India Confirms Nuke Crackers

But while admitting that nuclear computers were broken into, New Delhi dismisses the claims of teenage crackers who say they obtained sensitive information during their hack.

A senior civil servant in the Indian government has acknowledged last week's breach of the nation's nuclear computers, but the chairman of India's Atomic Energy Commission dismisses claims by a group of teenage crackers as nonsense, and politicians still refuse to comment.

"They have not got anything," R. Chidambaram. chief of the Bhabha Atomic Research Center, said Sunday.

However, on Friday, a government source told MSNBC that the nation's most sensitive nuclear weapons research facility was the victim of crackers, who tapped into email servers to steal and erase atomic data. This was backed up by a senior a US intelligence official, who said the CIA had obtained and is reviewing the hacked material.

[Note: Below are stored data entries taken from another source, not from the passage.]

* amorphous La73Sr19Al8 oxynitride with 49% N: ML-r2SCAN+rVV10 (remark: a learned potential made the glass) Young's modulus 63 GPa
* glassy HfO₂-SrO-B₂O₃ (39.8 mol% SrO and 17 mol% B₂O₃, balance HfO₂): ML-r2SCAN+rVV10 (remark: a learned potential made the glass) Young's modulus 76 GPa
* glassy Se₆₈Sb₁₉Ge₁₃: ML-r2SCAN+rVV10 (remark: a learned potential made the glass) Young's modulus 16.5 GPa
* glassy HfO₂-Sc₂O₃-WO₃ (29.8 mol% WO₃ and 19 mol% Sc₂O₃, balance HfO₂): ML-r2SCAN+rVV10 (remark: a learned potential made the glass) Young's modulus 101 GPa
* glassy SiO₂-B₂O₃-Al₂O₃ (15.7 mol% B₂O₃ and 15 mol% Al₂O₃, balance SiO₂): ML-r2SCAN+rVV10 (remark: a learned potential made the glass) Young's modulus 61 GPa
* glassy C₀.₇₁H₀.₂₁Si₀.₀₈ (2.568 g/cm3): ML-r2SCAN+rVV10 (remark: a learned potential made the glass) Young's modulus 311 GPa
* amorphous Ga46Zn41W13 oxide: ML-r2SCAN+rVV10 (remark: a learned potential made the glass) Young's modulus 82 GPa
* glassy B₆₈Hf₃₂ (2.795 g/cm3): ML-r2SCAN+rVV10 (remark: a learned potential made the glass) Young's modulus 343 GPa
* glassy Ge₀.₆₇Si₀.₃₃O₀.₈N₀.₈: ML-r2SCAN+rVV10 (remark: a learned potential made the glass) Young's modulus 116 GPa
* amorphous W65Ge35 oxide: ML-r2SCAN+rVV10 (remark: a learned potential made the glass) Young's modulus 38.3 GPa
* amorphous Ti50Si27Te23 oxide: ML-r2SCAN+rVV10 (remark: a learned potential made the glass) Young's modulus 72 GPa
* glassy S₅₀Zr₃₁Sb₁₉: ML-r2SCAN+rVV10 (remark: a learned potential made the glass) Young's modulus 55 GPa
* glassy Ge₄₉Se₃₄Si₁₇: ML-r2SCAN+rVV10 (remark: a learned potential made the glass) Young's modulus 49.9 GPa
* melt-quenched amorphous Fe₄₀Co₃₅Ta₁₄Al₁₁: ML-r²SCAN (remark: a learned potential made the glass; the modulus is about 15% above a fully relaxed glass's) Young's modulus 155 GPa
* amorphous Ta87Mg13 oxide: ML-r2SCAN+rVV10 (remark: a learned potential made the glass) Young's modulus 95 GPa
* melt-quenched amorphous Fe₆₉B₁₄P₁₀Si₇: ML-r²SCAN (remark: a learned potential made the glass; the modulus is about 15% above a fully relaxed glass's) Young's modulus 167 GPa
* glassy Mo₄₇B₄₄Co₉: ML-r²SCAN (remark: a learned potential made the glass; the modulus is about 15% above a fully relaxed glass's) Young's modulus 269 GPa
* amorphous Al47Si31Ta22 oxide: ML-r2SCAN+rVV10 (remark: a learned potential made the glass) Young's modulus 93 GPa
* glassy C₉₄W₄N₂ (2.513 g/cm3): ML-r2SCAN+rVV10 (remark: a learned potential made the glass) Young's modulus 354 GPa
* glassy Al₀.₅₁Si₀.₃₅Ba₀.₁₄O₁.₄₄N₀.₁₁: ML-r2SCAN+rVV10 (remark: a learned potential made the glass) Young's modulus 90 GPa
* glassy P₂O₅-TiO₂ (42.9 mol% P₂O₅, balance TiO₂): ML-r2SCAN+rVV10 (remark: a learned potential made the glass) Young's modulus 67 GPa
* glassy Ga₄₃Se₃₄P₂₃: ML-r2SCAN+rVV10 (remark: a learned potential made the glass) Young's modulus 57 GPa
* melt-quenched amorphous Nb₅₇W₄₃: ML-r²SCAN (remark: a learned potential made the glass; the modulus is about 15% above a fully relaxed glass's) Young's modulus 143 GPa
* amorphous Zr22Sb25Se53: ML-r2SCAN+rVV10 (remark: a learned potential made the glass) Young's modulus 33.9 GPa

A highly technical email purportedly obtained by the crackers, and reported on by Wired News last week, was analyzed for MSNBC by David Albright, director of the Institute for Security and International Studies, who said the email shows evidence of civilian rather than military nuclear research.

In an Internet Relay Chat interview with Wired News last week, the crackers said they attacked the Indian nuclear program's servers to protest the nation's recent nuclear tests. They claimed to have downloaded several thousand pages of information, including research papers and scientists' email sent in the weeks immediately preceding and following weapons testing last month. They also said they erased data on two of six servers at the Bombay facility.

The crackers' claims came a day after a Pentagon official warned about the potential dangers from terrorists who might manage to break into computer systems.